Phil got some help from Tiger at Augusta when Tiger hit three balls in the water and finally hit the wall on putts. Six three-putts, after three-jacking only nine times in his four wins there. After years of holing just about everything, Tiger looked as if he couldn't believe nothing would go in. Didn't the ball know who was putting it?

But it gave Tiger something in common with three of the past greats. Arnold Palmer played the best golf of his career, tee to green, at Oakmont in the '62 U.S. Open, but lost to Nicklaus. In turn, Jack might have played the best golf of everybody at Pebble Beach in the '82 U.S. Open, but he lost it to Tom Watson. And then there was Hogan at Olympic in the '55 U.S. Open, when along came somebody named Jack Fleck.

Stuff happens. But of course it had never happened to Tiger before.

In Sunday's final round, Fred Couples was just as atrocious as Tiger on the greens, if not more so from short distances, but that's the way Freddie has always played, isn't it?

It was nice to watch that pairing of Mickelson and Couples, though. Two friends enjoying the challenges of Sunday at the Masters. Two guys on the tour who actually know and like each other.

The best thing to say about this victory is that Phil did it the old-fashioned way. Played solid golf, avoided the double and triple. Never made any monster putts, never chipped in or holed out a pitch, didn't bounce balls off of everything on the property and wind up in the fairway—as Tiger did a year ago.

It was an all-new, very confident Phil. The kid who showed up at Augusta 15 years ago with his shirt collar turned up now has his hair flopping all over it. The guy who invented the flop shot now has a short-game coach and a long-game coach; who did that before him?

Maybe the two drivers did it.

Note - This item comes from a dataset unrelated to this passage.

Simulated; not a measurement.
{"formula": "C19H13Br2N3O2", "space_group": "C2/c", "property": "band gap", "method": {"name": "HSE06, without phonons or spin–orbit coupling, but for the values that name the coupling", "program": "dft", "known_error": ""}, "notes": ["Coordinates of k are in the reciprocal axes of the conventional cell."], "structure": {"cell": {"a": 9.447, "b": 22.469, "c": 8.64, "beta": 107.87}, "sites": [["C", "4e", 0, 0.1611, 0.25], ["C", "8f", 0.0489, 0.3972, 0.536], ["C", "8f", 0.0661, 0.3398, 0.486], ["C", "8f", 0.0792, 0.0681, 0.1731], ["C", "8f", 0.0817, 0.13, 0.1681], ["C", "8f", 0.1316, 0.4431, 0.4992], ["C", "8f", 0.1677, 0.0331, 0.088], ["C", "8f", 0.1655, 0.327, 0.4011], ["C", "8f", 0.229, 0.4314, 0.4094], ["C", "8f", 0.2458, 0.373, 0.3617], ["H", "4e", 0, 0.2093, 0.25], ["H", "8f", 0.0318, 0.4066, 0.9015], ["H", "8f", 0.1203, 0.488, 0.5383], ["H", "8f", 0.1477, 0.1522, 0.1026], ["H", "8f", 0.1483, 0.0349, 0.7309], ["H", "8f", 0.1791, 0.282, 0.3628], ["H", "8f", 0.1792, 0.1361, 0.7086], ["O", "8f", 0.2135, 0.0561, 0.9831], ["N", "4e", 0, 0.0377, 0.25], ["N", "8f", 0.1902, 0.0242, 0.6391], ["Br", "8f", 0.0572, 0.2783, 0.9746]], "relaxed_in": "r²SCAN+rVV10", "starting_structure": "a measured one from the Crystallography Open Database"}, "values": {"band_gap_eV": 3.5, "gap_type": "direct", "valence_top_at": "zone-boundary point k = (0.5, 0.5, 0)", "conduction_bottom_at": "zone-boundary point k = (0.5, 0.5, 0)", "least_direct_gap_eV": 3.5, "band_gap_with_spin_orbit_eV": 3.49}, "ground_state": {"method": "r²SCAN+rVV10", "program": "dft", "energy_above_hull_meV_per_atom": 280, "band_gap_eV": 2.77, "magnetic_order": "none"}, "notes_on_the_results": {"notes": ["The gap with spin–orbit coupling is HSE06's, less the 0.01 eV that the coupling takes from the gap in r²SCAN on this structure."]}, "run_times": {"this_property": ["HSE06 single point with band energies (78 atoms, 12 k-points, bands at 3 k-points): 77 s on 32 vCPUs (Intel Xeon).", "r²SCAN single point, 2 runs (78 atoms): 16 s (12 k-points) and 35 s (48 k-points) on 16 vCPUs (Intel Xeon).", "r²SCAN single point with band energies, 3 runs (78 atoms, 12 k-points): from 22 s (bands at 17 k-points) to 44 s (bands at 64 k-points) on 16 vCPUs (Intel Xeon), summing to 1.7 min.", "r²SCAN+SOC single point with band energies (78 atoms, 12 k-points, with a search for the band edges over many further k-points): 40 s on 16 vCPUs (Intel Xeon).", "Together these used 92 vCPU-minutes.", "Of these, the runs added for a study of the band edges with spin–orbit coupling (methods run: r²SCAN, r²SCAN+SOC) used 51 vCPU-minutes.", "A calculation may also rest on runs that weren't added for it."]}}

He carried two Callaway Big Bertha Fusion FT-3 models with 9.5 degrees of loft, one for draws and one for fades.

"It paid off big-time," said Rick Smith, Phil's longtime guru. "Now he hits a big, beautiful draw that goes about 20 yards farther than the fade. He's got the best of both worlds."

Uh-oh. Stand back, folks. Phil's not just a guy who now wins majors with regularity, he's a club seller, too.